United States District Court, N.D. Illinois, Eastern Division


August 19, 2005.

TRUSTEES OF THE GLAZIERS, ARCHITECTURAL METAL AND GLASS WORKERS LOCAL UNION NO. 27 WELFARE AND PENSION FUNDS, Plaintiffs,
v.
THE GLASS HOUSE, INC., an Illinois Corporation, Defendant.

The opinion of the court was delivered by: HARRY LEINENWEBER, District Judge

MEMORANDUM OPINION AND ORDER

Plaintiffs are fiduciaries and plan sponsors of the Glaziers Architectural Metal and Glass Workers Local Union No. 27 (the "Union") Welfare Fund and Pension Fund (the "Funds"). They bring this action under the Employee Retirement Income Security Act of 1974 ("ERISA"), 29 U.S.C. § 1001 et seq., to recover delinquent Funds' contributions that Defendant, The Glass House, Inc. ("Glass House"), allegedly owes under the parties' collective bargaining agreement (the "CBA"). Before the Court are Plaintiffs' and Defendant's cross motions for summary judgment.

I. BACKGROUND

  In 1999, Glass House's President Steven Holwell discussed Union membership with the Union's business agent, Michael O'Donnell, and its business manager, Leonard Mathias. Holwell entered into the CBA with the Union on August 2, 1999. After signing the CBA, Glass House employed both Union and non-Union workers to perform glazing work on residential and commercial projects within the CBA's trade and geographic jurisdictions. (See CBA, arts. 6 & 8).

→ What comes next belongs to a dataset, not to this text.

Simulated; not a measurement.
{"formula": "C13H15BrO3", "space_group": "P2_1", "property": "spin–orbit splittings at the band edges", "method": {"name": "r²SCAN with spin–orbit coupling", "program": "dft", "known_error": "In our tests on 11 semiconductors with no atom heavier than tellurium, r²SCAN's split-off energies were typically 5% under the measured ones (in Carrier and Wei, arXiv:cond-mat/0403409), while its gaps are usually too narrow, and its spin splittings have had only one test against measurement (Sakano et al., arXiv:1205.3005)."}, "notes": ["The bands, and so the gap, were made self-consistent with spin–orbit coupling, with no atom moved.", "Coordinates of k are in the reciprocal axes of the conventional cell.", "The remaining notes are on the crystal's structure and ground state.", "In a crystal of molecules, the gap in r²SCAN+rVV10 was typically 35 to 45% narrower than by G₀W₀ in our tests."], "caution": "The crystal's structure or ground state is in some doubt; see the notes after the results.", "values": {"r²SCAN_gap_without_the_coupling_eV": 3.54, "r²SCAN_gap_with_the_coupling_eV": 3.54, "valence_top_at": "near k = (0, 0.42, 0.5)", "conduction_bottom_at": "zone-boundary point k = (0.5, 0, 0)", "valence_spin_splitting_meV": 4, "conduction_spin_splitting_meV": 0, "conduction_spin_splitting_coefficient_α_eV_Å": "under 0.05"}, "structure": {"cell": {"a": 11.331, "b": 4.719, "c": 12.423, "beta": 111.35}, "sites": [["C", "2a", 0.0803, -0.0796, 0.2312], ["C", "2a", 0.1967, 0.064, 0.2278], ["C", "2a", 0.226, 0, 0.1221], ["C", "2a", 0.2023, 0.1912, 0.7634], ["C", "2a", 0.2257, 0.1135, 0.6644], ["C", "2a", 0.2554, 0.3137, 0.4209], ["C", "2a", 0.2713, 0.2357, 0.3103], ["C", "2a", 0.2817, 0.3925, 0.8323], ["C", "2a", 0.3241, 0.225, 0.6357], ["C", "2a", 0.3432, 0.1441, 0.5253], ["C", "2a", 0.3811, 0.5062, 0.8066], ["C", "2a", 0.3794, 0.7094, 0.9692], ["C", "2a", 0.4052, 0.4259, 0.7103], ["H", "2a", 0.0027, 0.4827, 0.8439], ["H", "2a", 0.09, 0.6901, 0.2253], ["H", "2a", 0.0606, -0.0346, 0.309], ["H", "2a", 0.1468, 0.0599, 0.0434], ["H", "2a", 0.1258, 0.0976, 0.7837], ["H", "2a", 0.158, 0.285, 0.4162], ["H", "2a", 0.24, 0.7716, 0.1159], ["H", "2a", 0.3104, 0.112, 0.1226], ["H", "2a", 0.2775, 0.5386, 0.4391], ["H", "2a", 0.3201, 0.9192, 0.5089], ["H", "2a", 0.3529, 0.33, 0.2975], ["H", "2a", 0.3368, 0.9195, 0.9608], ["H", "2a", 0.4427, 0.6649, 0.0575], ["H", "2a", 0.4848, 0.5102, 0.6917], ["H", "2a", 0.4871, 0.3635, 0.5123], ["O", "2a", 0.2813, 0.4988, 0.9342], ["O", "2a", 0.4486, 0.6886, 0.8927], ["O", "2a", 0.4724, 0.172, 0.5369], ["Br", "2a", 0.1122, 0.8389, 0.5686]], "relaxed_in": "r²SCAN+rVV10", "starting_structure": "a measured one from the Crystallography Open Database"}, "ground_state": {"method": "r²SCAN+rVV10", "program": "dft", "energy_above_hull_meV_per_atom": 226, "magnetic_order": "none"}, "notes_on_the_results": {"notes": ["Without the coupling, neither edge is a threefold level that lies clear of the other bands, so no split-off energy is given.", "Spins at the valence edge: the band's two branches lie 3.5 meV apart. The edge lies 0.111 Å⁻¹ from the zone-boundary point k = (0, 0.5, 0.5), where time reversal makes them meet, and 19 meV higher than the band there. That is more than the splitting, so the edge has been moved by something else, and no linear coefficient describes it.", "Spins at the conduction edge: the band's two branches lie within 1 meV of each other. Near the zone-boundary point k = (0.5, 0, 0) they have no splitting that is linear in k, or one with a coefficient under 0.05 eV Å.", "The remaining notes are on the crystal's structure and ground state.", "The crystal's relaxation moved far from the starting structure.", "Its volume ends 7% smaller than in the measured structure from which it began. The calculation leaves out thermal and zero-point expansion."]}, "run_times": {"this_property": ["r²SCAN single point, 2 runs (64 atoms): 11 s (16 k-points) and 23 s (72 k-points) on 16 vCPUs (Intel Xeon).", "r²SCAN single point with band energies, 3 runs (64 atoms, 16 k-points): from 17 s (bands at 20 k-points) to 52 s (bands at 62 k-points) on 16 vCPUs, summing to 99 s.", "r²SCAN+SOC single point with band energies (64 atoms, 16 k-points, with a search for the band edges over many further k-points): 95 s on 16 vCPUs (AMD EPYC).", "Together these used 61 vCPU-minutes."]}}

  The CBA's "Union Recognition" Clause outlines the parties' relationship:

The Employer recognizes the Union as the sole and exclusive collective bargaining representative of all Glazier and Apprentice Glazier employees (performing work hereinafter described in Article 6 and within the geographical area covered in Article 8 of this Agreement) for the purpose of collective bargaining in respect to rates of pay, wages, hours of employment, employment practices, standards of workmanship, safety practices and other conditions of employment.
(Id., Art. 1 § 1). Additionally, the CBA explicitly binds Glass House to the companion "Declaration of Trust," which establishes the Union's Funds. (Id., Art. 18 § 3, ¶ 1e ("The Employer hereby agrees to be bound by and to the said Agreement and Declaration of Trust, as though he had actually signed the same.")). Under the Declaration of Trust, Defendant must make periodic contributions to the Funds on behalf of specified employees and submit all necessary books and records to Plaintiff's accountant to conduct compliance audits. (Id., Art. 18 § 3, ¶ 3).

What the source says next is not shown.